The preliminary final EIS also makes significant changes to the project design and impacts without affording the public the opportunity to comment. For example, the preliminary final EIS uses new groundwater hydrology modeling, air quality modeling, and fugitive dust modeling. It increases the miles of impacted streams by 25 miles; the Pebble Mine will now destroy over 100 miles of streams! And it includes new management plans—including a woefully inadequate compensatory mitigation plan that would allow the Pebble Mine to destroy thousands of acres of wetlands in exchange for upgrading three village sewage treatment plants, installing culverts, and cleaning up a beach.

Yet the Army Corps’ is not allowing the public an opportunity to review and comment on any of these changes—as required by the National Environmental Policy Act (NEPA). Indeed, the Army Corps’ rush to permitting has created a process that precludes meaningful analysis and participation. The project description has changed four times since Pebble’s initial application in December 2017. And since the draft EIS, the Army Corps has allowed the Pebble Partnership to submit responses to more than 150 new Requests for Information (RFIs) containing new data, plans, modeling, and analysis—without providing the public an opportunity to review and comment.

Despite this deluge of last-minute information, this preliminary final EIS is just as bad as the draft EIS.

### Task requirements
Use the passage on the Pebble Mine preliminary final EIS to answer these questions.
1. By how many miles does the preliminary final EIS increase the impacted streams?
2. How many village sewage treatment plants would be upgraded under the compensatory mitigation plan?
3. In what month and year did Pebble submit its initial application?

### Data supplied

Estimates, from a fitted model

compound | ML-estimated band gap [eV]
Sr1.694Ba0.03H2.447F, 3.68
KPrSe4 [P4/nbm], 1.62
Ge4P4Ru, 1.46
La4.95Bi0.05As2S9Cl3, 2.80
CsCdP, 1.08
GaB3Mo4Se8S6, 1.34
HfP1.95B0.05Se6, 1.76
Dy3Mg0.5Si0.87Ge0.13S7, 2.67
CdGa2SeS3, 3.14
ZnSc2O4 [Fd-3m], 5.06
Nd2Bi(PO4)3, 4.62
Rb1.2Cs0.8S, 3.18
Sr1.96Ni0.04FeSi2S6O, 2.42
KZn2B3O7, 4.25
Cs2.4Na0.6Bi, 0.35
CaTl3I11, 1.76
NaBe2AuS3F2, 2.39
SrTlClO3F, 3.58
Ba5P4O15, 7.22
BiSeO0.01Cl0.99 [Pnma], 1.53
NH6TiBC2Cl2, 3.15
Ti0.99Bi0.01O2, 3.17
Cs2Ag2GeS4, 2.98
Sb7.2Bi0.8I2O11, 2.39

ML estimates for possibly hypothetical materials (not calculations)

When Ge vacancy in SrGe4O9 (space group P321) (in the growth that favours it most) is calculated with ML-r2SCAN with HSE06 band edges (remark: further charges may be stable), the defect formation enthalpy with the Fermi energy at midgap is 5.40 eV.

We ran ML-r2SCAN with HSE06 band edges on Rh incorporated on the Cu sublattice (Rh$_\text{Cu}$) in LaCuOSe (space group P4/nmm, no. 129) (at the defect's most favorable μ limit) (remark: further charges may be stable) and found that its defect formation enthalpy with the Fermi energy at midgap is 1.60 eV.

We ran ML-r2SCAN+rVV10 with HSE06 band edges on Cl incorporated on the Se sublattice (Cl$_\text{Se}$) in Rb$_{3}$GePSe$_{7}$ (space group P-1, no. 2) (at the defect's most favorable μ limit) (remark: further charges may be stable) and found that its defect formation enthalpy with the Fermi energy at midgap is 1.06 eV.

When a Na interstitial defect (Na$_\text{i}$) in Ba$_{2}$Cu$_{4}$Ge$_{2}$Te$_{4}$Se$_{3}$S (space group C2, no. 5) is calculated with an ML model of the study of a defect (r2SCAN+rVV10, against HSE06's band edges) (remark: further charges may be stable), the E$_{f}$(defect) at E$_{F}$ = (E$_{V}$ + E$_{C}$)/2 for the most favorable chemical potentials is 1.23 eV.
{"compound": "RuAl(110) (Pm-3m) deposited on BaAu2P4(011) (Fddd)", "method": "ML-r2SCAN+rVV10 with HSE06 band edges", "remark": "this method failed a lab check", "ΦBn [eV]": 0.36}
{"compound": "Li2Mn2SnS6", "space_group": "I-4, no. 82", "method": "ML-r²SCAN", "electron effective mass m* [m_0]": 2.00}
{"compound": "ErCrCoSi2", "space_group": "P4/nmm, no. 129", "system": "(001) slab", "method": "ML-LDA", "surface formation energy [J/m²]": 2.17}
{"compound": "Na2InSi2BiTe4Se4", "space_group": "I-4", "method": "ML-r2SCAN+rVV10", "remark": "without LO-TO splitting", "ω_max(Γ) [1/cm]": 408}
{"compound": "CaCd3O4", "space_group": "Pm-3m", "method": "ML-PBE0", "static k value": 18.2}
{"compound": "KCd2AtO6", "space_group": "Cmm2, no. 35", "method": "ML-r²SCAN", "E_f [eV per atom]": -0.89}
{"compound": "TiC(100) contact to 1L-MoSi2N4", "method": "ML-r2SCAN+rVV10", "unrelaxed W_sep [J/m²]": 0.39}
{"compound": "La6Zr2InCo2Au5", "space_group": "Immm, no. 71", "method": "ML-r²SCAN", "K0 [GPa]": 70}
{"compound": "LiHfIrSn", "space_group": "F-43m, no. 216", "method": "ML-HSE06", "estimated Eg [eV]": 1.90}
{"compound": "Zr3As6Pb2O17", "space_group": "C2/c, no. 15", "method": "ML-r²SCAN", "static k value": 15.0}
{"compound": "Ba3Al3SbSi2O14", "space_group": "P321, no. 150", "method": "ML-HSE06", "E_f [eV per atom]": -2.93}
{"compound": "ScTiO3", "space_group": "Pm, no. 6", "method": "ML-r2SCAN+U+rVV10", "estimated Eg [eV]": 1.24}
Output of a DFT surrogate for real and hypothetical materials (not first-principles results).

When Mn2CrSi2O9 [R32] is calculated with ML-r²SCAN+U, the shear modulus is 71 GPa.

When the Li3InSb2(103) surface [P42/nmc] is calculated with ML-r²SCAN, the ionization energy is 4.02 eV.

We ran ML-HSE on As incorporated on the Sn sublattice in Ga4SnO7 [Pmn21] (remark: further charges may be stable) and found that its transition level above valence band (0/-1) is 3.14 eV.

We ran ML-r²SCAN on FeCo4Ga [I4/m] and found that its plasma frequency is 6.05 eV.

When Ge(100) covered by MgBr2(0001) is calculated with ML-r²SCAN+rVV10 with HSE06 band edges, the valence offset (film less substrate) is -3.59 eV.

When a-W0.61Te0.39O2.61 is calculated with ML-r²SCAN+rVV10 (remark: a learned potential made the glass), the density is 5.93 g/cm³.

When the interface between Re3Zr and a-SiO2 is calculated with ML-r²SCAN (remark: a learned potential made the glass), the unrelaxed work of separation is 2.23 J/m².

When Pd2Au3Zn [P-1] is calculated with ML-r²SCAN, the plasma frequency is 6.15 eV.

We ran ML-r²SCAN on Au2AgMg [Amm2] and found that its formation energy is -0.33 eV per atom.

We ran ML-GGA-PBEsol on La2Ir2Zn [Immm] and found that its bulk modulus is 110 GPa.

When Sn and La on each other's sites in La6Sn4O17 [P2/c] (charge: 0) is calculated with ML-r²SCAN, the energy to exchange two nearby atoms is 2.18 eV.

When Ag at infinite dilution in Hf [P63/mmc] is calculated with ML-r²SCAN, the heat of solution from its element is 0.45 eV.

When ScPt2Ag3 [P6/mmm] is calculated with ML-r²SCAN, the formation energy is -0.34 eV per atom.

When Zn(0001)/Pb-terminated tetragonal perovskite-structured PbTiO3(100) is calculated with ML-r²SCAN+rVV10 with HSE06 band edges, the electron barrier is 1.26 eV.

When the SiGe (31.25% Ge)–Si0.15625Ge0.78125Sn0.0625 heterointerface, (001) orientation, at the in-plane lattice constant of Si is calculated with ML-HSE06 + spin-orbit coupling (remark: this method failed a lab check), the electron barrier from the first layer into the second is 0.16 eV.

When the β-Al0.25In0.5Ga1.25O3–β-Al0.75In0.25GaO3 heterointerface, (−201) orientation, at the in-plane lattice constant of β-Ga2O3 is calculated with an ML model of a dielectric-dependent hybrid + spin-orbit coupling (remark: this method failed a lab check), the electron barrier from the first layer into the second is 0.56 eV.

When β-AlIn0.25Ga0.75O3/β-Al0.5In1.5O3 on β-Ga2O3(001) is calculated with an ML model of a dielectric-dependent hybrid + spin-orbit coupling (remark: this method failed a lab check), the hole barrier from the first layer into the second is -0.59 eV.

We ran ML-r²SCAN on Li2Mo3S4 [P1] and found that its static dielectric constant is 16.0.

We ran ML-HSE on Al incorporated on the Zn sublattice in ZnGeN2 [Pna21] (remark: further charges may be stable) and found that its transition level above valence band (+1/0) is 3.27 eV.

When Mn3CuN [Pm-3m] is calculated with ML-r²SCAN, the plasma frequency is 2.99 eV.

We ran ML-r²SCAN on the Au host with Zn solute at T = 800 K and found that its free energy of segregation to grain boundaries is -0.19 eV.

We ran ML-GGA-PBEsol on the Nb10Zn14AlSn7H2(100) surface [Cmmm] and found that its surface energy is 1.46 J/m².

We ran ML-r²SCAN on Ni4B3 deposited on diamond(110) and found that its interface energy is 3.99 J/m².

When the Pt host with Pb solute at T = 450 K is calculated with ML-r²SCAN, the free energy of segregation to grain boundaries is -0.61 eV.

{"compound": "Ni3HfCa2Ba2As2F8", "space_group": "Pmc2_1", "method": "ML-r2SCAN meta-GGA", "G [GPa]": 34.6}
{"compound": "AlMo2Gd3O9", "space_group": "P-3c1", "method": "ML-r2SCAN+U", "G [GPa]": 77}
{"compound": "Sc2MnCuO5", "space_group": "P-6m2", "method": "ML-r2SCAN+U", "G [GPa]": 47.4}
{"compound": "MgBa3Na", "space_group": "Pmn2_1", "method": "ML-r2SCAN+rVV10", "G [GPa]": 5.2}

Estimates from a network trained on simulations:

We ran ML-r2SCANh on Ca2NbO5H (Pnnm) and found that its high-frequency dielectric constant is 3.20. When a (211)-oriented surface of TiY3C (Pm-3m) is calculated with ML-DFT-r2SCAN, the workfunction is 2.91 eV. When C2H4AgN3S2 (P1) is calculated with ML-r2SCAN+rVV10, the modulus of rigidity is 7.6 GPa. We ran ML-DFT-PBEsol on InFrO (Cmce) and found that its resistivity ρ at 300 K is 48 μΩ·cm. When a (111)-oriented surface of Ga4Ta3Hf2La3 (Fm-3m) is calculated with ML-DFT-r2SCAN, the γ_surf is 1.32 J/m2. When Cu2ScN2 (P4/nmm) is calculated with ML-r2SCAN+rVV10, the modulus of rigidity is 70 GPa. When IrZrLiGe (F-43m) is calculated with ML-DFT-r2SCAN, the modulus of rigidity is 70 GPa. When La2Zn3Sn (Fmmm) is calculated with ML-DFT-r2SCAN, the plasma frequency is 2.41 eV.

Hf2B3(010) surface [Cmcm]; ML-PBEsol; surface energy per unit area 2.42 J/m2
Al2CuRh3(100) surface [P4/mmm]; ML-r2SCAN; surface energy per unit area 2.46 J/m2
CuCe2S4(011) surface [P2_1/m]; ML-r2SCAN; surface energy per unit area 0.58 J/m2
ordered Hg0.2Mg0.8Te(310) surface [I-4]; ML-r2SCAN+rVV10; surface energy per unit area 0.47 J/m2
CoSc2Hf3Dy2N(10-10) surface [P-3m1]; ML-r2SCAN; surface energy per unit area 1.38 J/m2
Y6Ga2N [Fm-3m], (110) surface; ML-r2SCAN; surface energy per unit area 1.16 J/m2
AuK2As(100) surface [Cmcm]; ML-r2SCAN; surface energy per unit area 0.28 J/m2
K6O5PCl(110) surface [F-43m]; ML-r2SCAN; surface energy per unit area 0.29 J/m2
SnLa3LiS7(11-20) surface [P6_3]; ML-r2SCAN+rVV10; surface energy per unit area 0.88 J/m2
ZrAu2 [Cmcm], (010) surface; ML-r2SCAN+rVV10; surface energy per unit area 1.79 J/m2
ordered PdTe1.5Se0.5(0001) surface [P6_3/mmc]; ML-r2SCAN+rVV10; surface energy per unit area 0.35 J/m2
Zr15O8(10-10) surface [P31m]; ML-r2SCAN; surface energy per unit area 1.78 J/m2
Pt4Ni7Co(001) surface [P-1]; ML-r2SCAN; surface energy per unit area 1.93 J/m2
Mg4GeS5(01-15) surface [R-3m]; ML-r2SCAN+rVV10; surface energy per unit area 0.62 J/m2
ordered Ti0.5Hf1.5Se3(001) surface [C2/m]; ML-r2SCAN; surface energy per unit area 0.49 J/m2
Bi7Zn8CoSc8(100) surface [F-43m]; ML-r2SCAN; surface energy per unit area 0.93 J/m2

Surrogate-model predictions for materials that may not exist (not first-principles results).

ML-r2SCAN run on a-B6Fe49Ni24Zr21 (remark: a learned potential made the glass; the modulus is about 15% above a fully relaxed glass's) finished: E = 117 GPa
ML-r²SCAN+rVV10 run on Po2Te3Pt3S (100) in P213, No. 198 finished: electron work function = 4.66 eV
ML-r2SCAN run on crystalline CuNi on amorphous HfO2 with 7 O/nm² between them (remark: a learned potential made the glass; this method failed a lab check) finished: Φ_m,eff = 5.99 eV
ML-r2SCAN run on BaLa3Sn8As2Au6 in P-3m1, No. 164 finished: shear modulus = 24.8 GPa
ML-r²SCAN+rVV10 run on melt-quenched amorphous P0.63Si0.37OxNy (N/(N+O) = 0.41) (remark: a learned potential made the glass) finished: E = 111 GPa
ML-r2SCAN run on CaTc2O8 (311) in P4/m, No. 83 finished: surface energy = 0.22 J m⁻²
ML-PBEsol run on Ta12GaCoHg2Rh2 in P4/mmm, No. 123 finished: shear modulus = 68 GPa
ML-r2SCAN run on Ba9Be2Hg3Se12 in I4/mmm, No. 139 finished: electronic dielectric permittivity ε_el (r2SCAN meta-GGA) = 6.03
ML-r2SCAN run on film of Ti2Pd3 on aluminum nitride (0001) finished: interface energy = 1.93 J m⁻²
ML-r²SCAN+rVV10 run on amorphous Ge24Sb13Te63 (remark: a learned potential made the glass) finished: material density = 5.60 g/cm3
ML-r2SCAN run on film of palladium monosilicide on 3C-SiC(110) finished: interface energy = 2.02 J m⁻²
ML-r2SCAN run on Ba3(VO)2(AsO4)4 in P-1, No. 2 finished: average electron effective mass = 15.7 m₀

ML estimates for known or invented materials:

* TiNbNiPt₂Au₈ [C2/m]: ML-r²SCAN net spin moment 0.000 Bohr magnetons per atom
* Co₅₃W₁₇H₃₀ glass (at.%, 2.247 g/cc): ML-r2SCAN with HSE06's shift (remark: a learned potential made the glass; this method failed a lab check) refractive index n at λ = 633 nm 2.535
* Rb₂FeV₂O₆Br₂ [Cm]: ML-r²SCAN birefringence Δn 0.150
* strontium hafnium zirconium oxide (Sr₃HfZr₂O₉) [P3̄m1]: ML-r²SCAN DOS effective mass md* of the conduction band 1.37 mₑ
* bismuth samarium telluride (Bi₄SmTe₇) [Cm]: ML-r2SCAN+rVV10 electronic density of states at the Fermi level N(EF) 0.388 per eV per atom
* Ga8Ir6Pt16Rh3 [Pca21]: ML-r²SCAN ρλ 18.4 ×10⁻¹⁶ Ω m²
* Th3Ta2NbRh3 [P21/m]: ML-r²SCAN DOS at EF 0.72 per eV per atom
* Cs2ZrBr4Cl2 [C2/m]: ML-r2SCAN+rVV10 shifted to the HSE06 gap Δn at 589 nm 0.069
* BiNb3S6 [R-3c]: ML-HSE density ρ 5.42 g/cm³
* Ni₄AlIn intermetallic [Pmc2₁]: ML-r²SCAN shear wave velocity 2.79 km/s
* RbCsZrF6 [P-31c]: ML-r²SCAN atomization energy per atom 5.07 eV/atom
* calcium iridium silicide (Ca₃Ir₄Si₁₆) [Pmmm]: ML-r²SCAN volume-normalised absorption cross-section of a small spherical particle in water over 400–700 nm 11.0 μm²/μm³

Crystal & Symmetry & Functional & LSPR quality factor −ε′/ε″ (λ = 633 nm) \\
\hline
tetragonal CuPt2Y3 & P422 & ML-r²SCAN & 0.3 \\
Zr4CdN3 & P63/mmc & ML-r²SCAN & 0.3 \\
Pd8OSe2 & C2/m & ML-r²SCAN & 0.1 \\
orthorhombic Al4Au3Ge2Y2 & Cmmm & ML-r²SCAN & 0.2 \\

Surrogate-model predictions for materials that may not exist (not calculations).

## orthorhombic Ag5ZnAl2 (Pbam, #55)
ML-r2SCAN results
Im ε_inter at ħω = 0.5 eV: 60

# Machine-learning estimates for materials that may not exist (not simulated directly)

[ML-r2SCAN meta-GGA] AgCoGa2Mg2Sn [Cm]: imaginary part of the dielectric function at 633 nm = 27.5
[ML-r2SCAN meta-GGA] Ag2AuF6 [P21/c]: vibrational contribution to the free energy at 1000 K = -384 meV/atom
[ML-r2SCAN+rVV10 and r2SCAN] Ag2GeS3TeZn [Cm]: maximum squared thickness-shear coupling factor = 2.3 %
[ML-r2SCAN meta-GGA] Ni2SnGeP4 [I-4]: combined IR intensity of all vibrational modes = 2048 km/mol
Estimates, from a fitted model

Each compound, then its ML-estimated modulus of compression [gigapascals]
stannic chloride (P21/c), 7.6
CeEu3TmS6, 61
RhMgEr (Pnma), 80
N3Pd7, 190
SeO0.9898Au0.0202, 21
InGe7 (Fd-3m), 67
CSeTi2, 170
Ru2AgCo (Fm-3m), 200
PdBiFeS3, 53
ZrCo2O4, 170
Sr3Nb0.98Ta0.02Si2Fe3O14, 100
Si2Os, 220
GeMoO4, 220
WFe3 (P63/mmc), 230
PtCu4Tb, 130
Nb0.95Ti0.05, 170
FePd0.3Ni0.7P6, 140
LaPt0.517N0.423, 100
CsFe2O3 (Cmcm), 57
SnSbH5NO4F, 33
Na2CeAs2Se8 (P21/c), 24
As4H4NIS6, 16
Nd3O4, 140
CsSmV4O12 (C2/c), 56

# Neural-network predictions

Task: estimate the ML-r²SCAN result for monoclinic Sc₇Cd₆Ge₆SbO₃₀ [No. 4].
Answer: formation energy from the elements -2.41 eV atom⁻¹

Task: estimate the ML-GGA-PBEsol result for the (11-20) surface of Li3Pd2Be13 [P-6m2].
Answer: surface formation energy 1.94 J/m2

Task: estimate the ML-r²SCAN result for the neutral Ca vacancy (V_Ca) in monoclinic CaMg₃Ga [No. 11] (Ca-rich conditions).
Answer: defect formation enthalpy ΔHf 1.82 eV

Task: estimate the ML-r²SCAN result for the neutral Ni vacancy (V_Ni) in orthorhombic Ni₅GaP₂ [No. 71] (Ni-rich conditions).
Answer: defect formation enthalpy ΔHf 0.66 eV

# A fitted model's guesses for known or invented materials

compound & symmetry & case & functional & result \\
\hline
Ba31ScO31N & P4mm & - & ML-r²SCAN & high-frequency dielectric constant 4.00 \\
amorphous silicon gallium oxynitride (Ga/(Si+Ga) = 0.17, N/(N+O) = 0.14) & - & - & an ML model of a learned potential & mass per unit volume 2.59 g/cm3 \\
ZrTa2O7 & R-3m & - & ML-r²SCAN & estimated energy band gap 3.68 eV \\
Cs$_2$ThS$_3$ & C2/m, monoclinic & - & ML-r2SCAN+rVV10 & estimated energy band gap 3.06 eV \\
ErPt2 on BP(110) & - & - & ML-r²SCAN & interface energy 1.34 J m⁻² \\
CsPb$_2$ScBr$_8$ & P2$_1$, monoclinic & at T = 300 K & ML-r2SCAN+rVV10 & lattice thermal conductivity κ$_l$ in the absence of isotopic disorder 0.278 W m-1 K-1 \\
CsRbTeBi$_2$ & Fmmm, orthorhombic & - & ML-HSE06 & estimated energy band gap 0.62 eV \\
Mg4Ta2O9 & P-3c1 & - & ML-r2SCAN+U and HSE06 & high-frequency dielectric constant 3.51 \\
Neural-network predictions for possibly hypothetical materials (not calculations).

ML-DFT (r2SCAN) predicts that the (21-31) RhSiZr surface in P-62m, No. 189 has a work function of 4.1 eV.

ML-DFT (r2SCAN) gives the (11-21) Al₃Mg₆Sr₂ surface in P-62m, No. 189 a work function of 3.4 eV.

ML-DFT (r2SCAN) gives the (001) Ba₄Ir₉Tb₈Zn₁₄ surface in P2/m, No. 10 a work function of 2.3 eV.

ML-DFT (r2SCAN) gives the (130) surface of Ni15N13 in Immm a work function of 4.9 eV.

ML-DFT (r2SCAN) predicts that the (113) Co₂FeSb₁₂Y₆ surface in Fdd2, No. 43 has a work function of 4.2 eV.

ML-DFT (r2SCAN) gives the (101) CuPt₅Se₈ surface in C2/m, No. 12 a work function of 5.3 eV.

ML-DFT (r2SCAN) predicts that the (101) surface of Nb4ReGa in P4/mcc has a work function of 4.0 eV.

ML-DFT (r2SCAN) predicts that the (001) O₃OsTi surface in Pnma, No. 62 has a work function of 4.8 eV.

ML-DFT (r2SCAN) gives the (111) CoNi₇ surface in Fm-3m, No. 225 a work function of 5.0 eV.

ML-DFT (PBEsol) gives the (130) NbSn surface in Cmcm, No. 63 a work function of 4.4 eV.

ML-DFT (PBEsol) predicts that the (01-15) Rh₄Ru surface in R-3m, No. 166 has a work function of 5.2 eV.

ML-r²SCAN+rVV10 predicts that the (10-10) B₆CrNb₂ surface in P6/mmm, No. 191 has a work function of 4.4 eV.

### Output below
1. By 25 miles.
2. Three.
3. December 2017.